Yeah I have a simple text file here where list/update all the install/config steps that I do to my server + some maintenance/debug steps. Perhaps a wiki would be more elegant/sorted but for my little home project it is sufficient and it forces me to keep it simply/tidied to not loose overview :wink:. Simple == safe/failsafe IMO.

But did you have a look into the official admin documentation? It is basically a wiki from the structure and it is fed/updated by HowTos and found/useful information by times as well via related GitHub repository. But yeah regarding to your last paragraph it is the aim to only add information that is bullet prove, does not add additional security concerns or imply the chance that you do serious damage to your system/data. This applies to the methods of transferring the data directory AFTER the install has been done.

I think It is also to reduce/limit support requests (especially in case of paid plans), so when customers do things that are not officially supported, they are on their own if something breaks. Of course if anything is included in the official docs and users/customers run into errors following these, they have good reason to complain or request support to fix etc. So it is important to define strict lines. And moving data post-install seems to imply too many (unexpected) risks to support that and allow official support requests it follow-up issues happen.

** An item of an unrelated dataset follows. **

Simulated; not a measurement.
{"formula": "Hg3ZrO2F6", "space_group": "P-3m1", "property": "relaxed structure and formation energy", "method": {"name": "r²SCAN+rVV10", "program": "dft", "known_error": "On layered crystals in our tests, it missed measured formation enthalpies by 0.08 eV per atom and volumes by 1.9% on average; but in 131 F-rich crystals, r²SCAN+rVV10, mostly without a U, made every volume smaller than the measured one, by 6% on average. Its competing phases and elements may have used any of our builds. Put on one zero, their energies agreed within 0.13 meV per atom in nine of ten, but about one magnetic run in fifty ended in another state."}, "notes": ["A learned potential took the relaxation's first steps, and DFT finished it. No distortion of lower symmetry was looked for, except any that an order of spins or orbitals brings, so the crystal may be unstable against one.", "The values with spin–orbit coupling rest on a further run, with no atom moved. All the others leave it out.", "The hull is built from a list of measured and predicted phases of these elements, in the same method. Most of those were relaxed by a learned potential and then loosely by DFT, which in a few left the potential's cell as it was.", "In our tests the cohesive energies of 22 transition metals missed by 0.4 eV per atom on average, and a compound carries its elements' errors in proportion.", "The gap of a halide in r²SCAN+rVV10 is typically 25 to 35% too narrow, by our tests."], "values": {"formation_energy_eV_per_atom": -2.278, "energy_above_hull_meV_per_atom": 1, "cohesive_energy_eV_per_atom": 3.88, "band_gap_eV": 2.47, "gap_is_direct": false, "least_direct_gap_eV": 2.59, "density_g_per_cm3": 6.51, "volume_Å3_per_atom": 17.84, "magnetic_order": "none", "formation_energy_with_spin_orbit_eV_per_atom": -2.272, "band_gap_with_spin_orbit_eV": 2.41, "least_direct_gap_with_spin_orbit_eV": 2.53, "dimensions_of_bonding": 2, "is_polar": false, "nearest_neighbours_Å": {"Zr–F": 2.01, "Hg–O": 2.06}, "neighbours": {"Hg": "2 O at 2.06 Å (180° apart) and 4 F at 2.62 Å", "Zr": "6 F at 2.01 Å [ZrF₆ octahedron]", "O": "3 Hg at 2.06 Å", "F": "1 Zr at 2.01 Å and 2 Hg at 2.62 Å"}, "shortest_distances_of_other_pairs_Å": {"Hg–Hg": 3.42}, "lowest_mixture_of_other_formulas": [{"formula": "ZrF4", "space_group": "P2_1/c", "share_of_atoms": 0.417, "formation_energy_eV_per_atom": -4.088, "structure_is_from": "the Materials Project"}, {"formula": "Hg2OF2", "space_group": "Cmcm", "share_of_atoms": 0.417, "formation_energy_eV_per_atom": -1.203, "structure_is_from": "our own calculations"}, {"formula": "HgO", "space_group": "Pnma", "share_of_atoms": 0.167, "formation_energy_eV_per_atom": -0.448, "structure_is_from": "the Materials Project"}], "energy_above_that_mixture_meV_per_atom": 1}, "structure": {"cell": {"a": 6.84, "c": 5.285}, "sites": [["Hg", "3e", 0.5, 0, 0], ["Zr", "1b", 0, 0, 0.5], ["O", "2d", "1/3", "2/3", 0.1095], ["F", "6i", 0.139, 0.861, 0.7193]], "relaxed_in": "r²SCAN+rVV10", "before_relaxation": {"source": "a guess, made by putting other elements into another crystal's structure, and relaxing or resizing it with learned potentials", "space_group": "C2/m", "cell": {"a": 11.993, "b": 6.797, "c": 5.404, "beta": 90.07}, "sites": [["Hg", "2a", 0, 0, 0], ["Hg", "4e", 0.25, 0.25, 0], ["Zr", "2d", 0, 0.5, 0.5], ["O", "4i", 0.1654, 0, 0.8961], ["F", "4i", 0.3651, 0, 0.2756], ["F", "8j", 0.0716, 0.2901, 0.2892]]}}, "notes_on_the_results": {"notes": ["The crystal's relaxation began in space group C2/m with 12 atoms in the primitive cell, and ended within 0.03 Å of the higher symmetry of space group P-3m1.", "Through its 2 O and 4 F, Hg shares edges with 4 Hg, and corners with 4 Zr. Through its 6 F, Zr shares corners with 12 Hg.", "The strongest bonds, judged by their lengths, form layers and separate ZrF₆ groups, and the shortest contact between those is Hg–F at 2.62 Å.", "The formation energy is relative to solid Hg, ω-Zr (lower in r²SCAN+rVV10 than its usual form), O₂ molecules and F₂ molecules.", "No other structure of this formula was found to lie lower.", "No moments survive from a start with parallel spins.", "The band gap is indirect, from A to Γ. The least direct gap lies at Γ."]}, "run_times": {"relaxation_and_ground_state": ["The learned potential PET-MAD, first guess at the structure, which DFT may not use (12 atoms): 16 s on 4 vCPUs (Intel Xeon).", "r²SCAN+rVV10 single point, 2 runs (12 atoms): 5 s (30 k-points) and 15 s (48 k-points, spin-polarised) on 4 vCPUs (AMD EPYC).", "r²SCAN+rVV10 relaxation, 2 runs (12 atoms): 7 s (192 k-points, 2 steps) and 11 s (48 k-points, 8 steps) on 16 vCPUs (AMD EPYC).", "r²SCAN+rVV10 single point with band energies (12 atoms, 48 k-points, bands at 91 k-points): 5 s on 16 vCPUs (AMD EPYC).", "r²SCAN+rVV10 single point with band energies (12 atoms, 48 k-points, bands at 11 k-points): 17 s on 4 vCPUs (AMD EPYC).", "r²SCAN+rVV10+SOC single point with band energies (12 atoms, 30 k-points, bands at 12 k-points): 9 s on 16 vCPUs (AMD EPYC).", "Together these used 12 vCPU-minutes."]}}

Yeah some parts of the official docs apply to that as well IMO. Some of the information is quite much scattered across different pages and not too well linked. It is not easy due to the vast amount of different possible setups. In cases I would like to have a cleaner red line for the install/setup process in a way “IF that is your case, THEN you go on here”, so one is well guided through the particular relevant pages of the wiki in a well defined order. But yeah that is usually a task for the community as well, based on their experience and their knowledge/background etc. The developers of course have their understanding/knowledge that might go far beyond usual user knowledge thus result in docs with less step-by-step character. Also with limited men power/financial resources it is always a question how much effort you want to put into documentation vs development. Finally we are in the Linux world where a certain base knowledge and in case reading/research is required to build up an own server anyway. And the particular needs/setups differ heavily.

In the end I rarely find any open source Linux software that is as well documented as Nextcloud if you take docs+forum together. I maintain/contribute to a lightweight Debian-based OS that offers automated installs for 3rd party software that usually requires a lot of manual install/setup steps. And the amount of totally limited and outdated docs and such that simply miss important dependencies or expect certain OS setups that are simply not present in most cases, is shocking. When adding ARM devices with their different manual kernel and bootloader builds and of course the incompatible CPU architectures, this becomes even worse.